HYDERABAD: The Muttahida Qaumi Movement-Pakistan has demanded an increase in the number of assembly seats for urban areas on the basis of rise in population in the ever-growing cities of Karachi, Hyderabad and Sukkur.

Addressing the ‘Huqooq rally’ here on Sunday, MQM-P chief Dr Farooq Sattar stressed that the census should truly translate this increase in population into numbers.

Accompanied by Karachi Mayor Wasim Akhtar, Khawaja Izharul Hassan, Dr Khalid Maqbool Siddiqui, Kanwar Naveed Jamil and other leaders of the party, Dr Sattar said the MQM was preparing to file a petition in court against discrimination in quota in ‘jobs and admissions’ for urban areas. He urged the Urdu-speaking community to forge unity in their ranks and not to get worried over civic problems, which he said would be solved the moment they got united.

Muttahida was created on July 26, 1997, but it was ‘saved’ on Aug 23, 2016. “If London behaves irresponsibly, intentionally or mistakenly, we will have to understand its agenda of division because we have to avoid divisions,” he said.

All business centres and shops along the roads on the rally’s route remained open. Activists of the MQM-London, who apparently joined the rally at different places, kept raising pro-Altaf slogans, but no party leader or worker reacted to their sloganeering.

Dr Sattar said that when the MQM-P staged a rally in Karachi it did not describe it as a ‘million march’, although people’s turnout was well over 100,000. “Since Hyderabad is a small city the count is in thousands,” he said in a lighter vein.

He said that as and when the MQM-P decided to stage a million march, it would be the real one with the true headcount. Those who claimed to stage a ‘million march’ could barely save their ‘honour’ by a preplanned teargas shelling’ thanks to ‘muk-muka’ politics, he said.

“We … are struggling for the right of the oppressed and the downtrodden Sindhis, Siriakis, Pashtuns, Punjabis, Hazarawals and Baloch,” he said.

He said that those who were talking about divisions (in Mohajir leadership) would themselves face split while MQM-P’s vote bank would remain intact. “We are not like Bombay Bakery’s cakes or Haji’s Rabri that can be doled out by people,” he said, invoking the names of the city’s famous sweetmeat products which were household names in Hyderabad.

He said that unity of the Urdu-speaking community afforded a sure solution to the nagging issues. True figures must emerge of the community’s population in Karachi, Hyderabad and Sukkur which were growing at a faster pace, he said.

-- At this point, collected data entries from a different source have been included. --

Approximate values: calculated results with some random noise added.

If you need the valence-band edge of the first layer above that of the second layer for an AlAsSb (Sb fraction 0.5)/AlAsSb (Sb fraction 0.375) heterostructure on a (001) InP substrate, approximate HSE06+SOC gives about 0.07 eV.
For the valence-band edge of the first layer above that of the second layer for an In0.6875Al0.0625Ga0.25P/GaAs heterostructure on a (001) GaAs substrate, the approximate HSE06+SOC value is about -0.40 eV.
With approximate HSE06+SOC, the valence-band edge of the first layer above that of the second layer for an In0.125Al0.0625Ga0.8125As/InGaP (In fraction 0.625) heterostructure on a (001) GaAs substrate is about 0.17 eV.
The entry for an InAlAs (In fraction 0.5)/InAsP (P fraction 0.625) heterostructure on a (001) InP substrate records the approximate HSE06+SOC valence-band edge of the first layer above that of the second layer as -0.02 eV.
Approximate HSE06+SOC puts the valence-band edge of the first layer above that of the second layer for an AlGaSb (Al fraction 0.875)/InAlSb (In fraction 0.0625) heterostructure on a (001) GaSb substrate at about -0.23 eV.
For an AlAs/In0.4375Al0.5625As0.375P0.625 heterostructure on a (001) GaAs substrate, the approximate HSE06+SOC valence-band edge of the first layer above that of the second layer is about 0.0 eV.
Entry for a MgTe/HgMgTe (Hg fraction 0.4375) heterostructure on a (110) CdTe substrate: approximate HSE06+SOC valence-band edge of the first layer above that of the second layer = -0.30 eV.
If approximate HSE06+SOC is used for an InP/In0.625Al0.375As0.5625P0.4375 heterostructure on a (001) InP substrate, the resulting valence-band edge of the first layer above that of the second layer is -0.06 eV.
The valence-band edge of the first layer above that of the second layer obtained with approximate HSE06+SOC for a ZnMgS (Zn fraction 0.5)/Zn0.875Cd0.125S0.625Te0.375 heterostructure on a (110) Zn0.5Mg0.5S substrate is about -1.7 eV.
According to approximate HSE06+SOC, the valence-band edge of the first layer above that of the second layer for a CdMgS (Cd fraction 0.875)/Zn0.1875Mg0.8125S0.3125Se0.6875 heterostructure on a (001) InP substrate equals 0.11 eV.
In the case of an In0.0625Al0.9375As0.6875P0.3125/GaAs heterostructure on a (001) GaAs substrate, the valence-band edge of the first layer above that of the second layer from approximate HSE06+SOC is -0.8 eV.
[approximate dielectric-dependent hybrid+SOC] The valence-band edge of the first layer above that of the second layer for Sr0.5Pb0.5HfO3/SrZr0.5Hf0.5O3 on SrZr0.5Hf0.5O3(001) is 1.12 eV.
[approximate HSE06+SOC] The valence-band edge of the first layer above that of the second layer for an Al0.25Ga0.75As0.9375P0.0625/GaAs heterostructure on a (001) GaAs substrate is -0.5 eV.
For a system consisting of a β-(Al0.375Ga0.625)2O3/β-Al1.5In0.25Ga0.25O3 heterostructure on a (010) β-Al0.75Ga1.25O3 substrate (remark: this method failed a lab check: barrier for holes), the approximate dielectric-dependent hybrid+SOC valence-band edge of the first layer above that of the second layer is 0.05 eV.
Our approximate HSE06+SOC estimate of the valence-band edge of the first layer above that of the second layer for an InAlP (In fraction 0.5625)/AlAsP (P fraction 0.25) heterostructure on a (001) GaAs substrate is 0.10 eV.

“Our seats [constituencies] will have to be increased and Sindh chief minister’s office will have to be given to us. We have moved judiciary on census issue like we did on the question of Article 140-A that deals with political, administrative and financial responsibility and authority of a provincial government,” said Dr Sattar.

On the pretext of quota system, he said, not only Mohajirs were being exploited but the oppressed Sindhis too had fallen prey to it, while the jobs were being given only to powerful feudal lords.

He warned the Hyderabad Electric Supply Company to desist from issuing inflated bills to consumers and end unannounced and prolonged outages else people would react.

Dr Sattar hinted at withholding payment of taxes to the government if it failed to resolve people’s basic issues. Leased katchi abadis were being demolished but the MQM-P would not let it happen. “MQM-P may launch a ‘beggary mission’ for a university in Hyderabad on the pattern of historic struggle for the establishment of Aligarh University,” he said.

He said the MQM-P would incorporate in its charter of demands the call for the formation of a commission and institution of a fresh investigation into the Sept 30, 1988, Hyderabad carnage case since all accused had been exonerated by a trial court and appeals against their acquittal had been dismissed. The MQM-P would boycott the Sindh Assembly session in protest against the acquittal, he said.

Dr Khalid Maqbool Siddiqui said that Sindh government’s resources were handled by Asif Ali Zardari. The Pakistan Peoples Party had reduced Larkana to another Moenjodaro, despite spending Rs90 billion on the city, while Hyderabad was given hardly a few millions. If urban centres, which contributed 97 to 98 per cent taxes to the national kitty, stopped paying taxes the government would have to take their notice, he said.

Hyderabad mayor Tayyab Hussain, MQM coordination committee member Kamran, MQM zonal organiser Rashid Khilji and the party’s women wing in-charge Shamim Akhtar also spoke to the rally participants.